Prove that $\sum\limits_{i=0}^{k} p^{2i}$ ($p$ is prime) is never a perfect square

Prove that $$ \sum_{i=0}^{k} p^{2i} $$ where $k > 0$ and $p$ is an arbitrary prime, is never a perfect square. I think you can prove it by letting $q = \sum\limits_{i=0}^k a_ip^i$, then expanding $q^2$ and equaling coefficients of $p^l$ in $q^2$ and the original sum, thus showing no such $a_i$ in $q$ exist. But I'm kinda looking for a more elegant solution.
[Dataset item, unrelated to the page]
moment of Ni": 0.03}, "minus_measured": {"net spin moment": -7.2}, "volume_above_measured_percent": -2.9}, {"method": "revPBE+D3", "program": "our DFT code", "qualified_as": {"net spin moment": "in its own antiferromagnetic order"}, "values": {"magnetic order": "antiferromagnetic", "net spin moment": 0.0, "spin moment of Ni": 0.04}, "minus_measured": {"net spin moment": -7.2}, "volume_above_measured_percent": -6.8, "vCPU_hours": 1.5, "longest_run": "Our DFT code, revPBE+D3 relaxation (8 atoms, 1,440 k-points, spin-polarised, 4 steps): 94 s on 16 vCPUs (AMD EPYC)"}, {"method": "rVV10", "program": "VASP 6.6.1", "qualified_as": {"magnetic order": "undecided", "net spin moment": "in its own antiferromagnetic order"}, "values": {"magnetic order": "antiferromagnetic", "net spin moment": 0.0, "spin moment of Ni": 0.04}, "minus_measured": {"net spin moment": -7.2}, "volume_above_measured_percent": 0.6}, {"method": "vdW-DF-cx", "program": "VASP 6.6.1", "qualified_as": {"magnetic order": "undecided", "net spin moment": "in its own antiferromagnetic order"}, "values": {"magnetic order": "antiferromagnetic", "net spin moment": 0.0, "spin moment of Ni": 0.03}, "minus_measured": {"net spin moment": -7.2}, "volume_above_measured_percent": -5.0}, {"method": "vdW-DF2", "program": "VASP 6.6.1", "qualified_as": {"magnetic order": "undecided", "net spin moment": "in its own antiferromagnetic order"}, "values": {"magnetic order": "antiferromagnetic", "net spin moment": 0.0, "spin moment of Ni": 0.02}, "minus_measured": {"net spin moment": -7.2}, "volume_above_measured_percent": 7.6}, {"method": "vdW-DF3-opt2", "program": "VASP 6.6.1", "qualified_as": {"magnetic order": "undecided", "net spin moment": "in its own antiferromagnetic order"}, "values": {"magnetic order": "antiferromagnetic", "net spin moment": 0.0, "spin moment of Ni": 0.03}, "minus_measured": {"net spin moment": -7.2}, "volume_above_measured_percent": -3.5}], "meta-GGAs": [{"method": "LAK", "program": "VASP 6.6.1", "qualified_as": {"magnetic order": "its energy against the other sort of order wasn't established"}, "values": {"magnetic order": "ferrimagnetic", "net spin moment": 7.53, "spin moment of Ni": 0.35}, "minus_measured": {"net spin moment": 0.33}, "volume_above_measured_percent": 5.5}, {"method": "r²SCAN", "program": "our DFT code", "notes": ["In our tests r²SCAN made most magnetic metals' net moments too large, a few by 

[-0.224, 1.509, 22.178], [-2.352, 5.891, 22.177], [-7.0, 9.92, 22.034], [-4.04, 3.106, 22.205], [-8.993, 7.219, 22.005], [-0.471, 4.239, 23.362], [-5.223, 8.281, 23.429], [-2.693, 1.175, 23.754], [-7.373, 5.281, 23.721], [-3.841, 6.407, 24.179], [3.257, 5.395, 24.042], [-5.605, 3.524, 24.153], [1.371, 2.727, 23.775], [-3.032, 3.999, 24.672], [-7.932, 8.35, 24.375], [-1.396, 6.578, 24.748], [-10.024, 5.82, 24.26]]}, "structure_relaxed_in_r2scan": {"lattice_angstrom": [[3.921, 5.545, 0.0], [-11.762, 5.545, 0.0], [4.555, -1.46, 41.129]], "species": ["As", "As", "As", "As", "Pd", "Pd", "Pd", "Pd", "Ge", "Pd", "Pd", "Ge", "Pd", "Si", "Pd", "Ge", "Si", "Pd", "Pd", "Pd", "Pd", "Pd", "Ge", "Si", "Pd", "Si", "Si", "Pd", "Pd", "Ge", "Si", "Pd", "Si", "Ge", "Pd", "Ge", "Si", "Si", "Si", "Si", "Si", "Ge", "Ge", "Ge", "Ge", "Si", "Si", "Si", "Si", "Ge", "Ge", "Ge", "Ge", "Si", "Si", "Si", "Si", "Ge", "Ge", "Ge", "Ge", "Si", "Si", "Si", "Si", "Ge", "Ge", "Ge", "Ge", "Si", "Si", "Si", "Si", "Ge", "Ge", "Ge", "Ge", "Si", "Si", "Si", "Si", "Ge", "Ge", "Ge", "Ge", "Si", "Si", "Si", "Si", "Ge", "Ge", "Ge", "Ge", "Si", "Si", "Si", "Si", "Ge", "Ge", "Ge", "Ge", "Ge", "Si", "Ge", "Si", "Si", "Ge", "Ge", "Si", "Si", "Ge", "Ge", "Ge", "Si", "Si", "Ge", "Si", "Pd", "Ge", "Si", "Pd", "Pd", "Ge", "Ge", "Pd", "Si", "Pd", "Ge", "Pd", "Si", "Pd", "Pd", "Pd", "Pd", "Si", "Pd", "Pd", "Pd", "Pd", "As", "As", "Pd", "As", "As", "Pd", "Pd", "Pd", "Pd", "Pd", "Pd", "Pd", "As", "As", "As", "As", "Pd", "Pd", "Pd", "Pd", "Pd", "Pd", "Pd", "Pd", "Pd", "Pd", "Pd",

Thanks.

Solution 1:

My partial process:

Assume $x^2=\sum_{i=0}^{k} p^{2i}$. Working modulo $p$ gives $x^2\equiv 1\pmod p$ or: $$x\equiv\pm1 \pmod p.$$ Using the formula for power series gives: $x^2=\frac{p^{2(k+1)}-1}{p^2-1}$, or: $$x^2p^2-x^2=p^{2(k+1)}-1\\ (xp)^2+1^2=(p^{k+1})^2+x^2$$ This is in the form $x^2+y^2=z^2+w^2$, which as discussed here, is of the form: $$(xp,1,p^{k+1},x) = (a c + b d , b c - a d , a c - b d , a d + b c),$$ Which lead to some complex identities between $a$, $b$, $c$ and $d$. For example, $bc-ad=1$ implies $(a,b)=(a,c)=(b,d)=(c,d)=1$.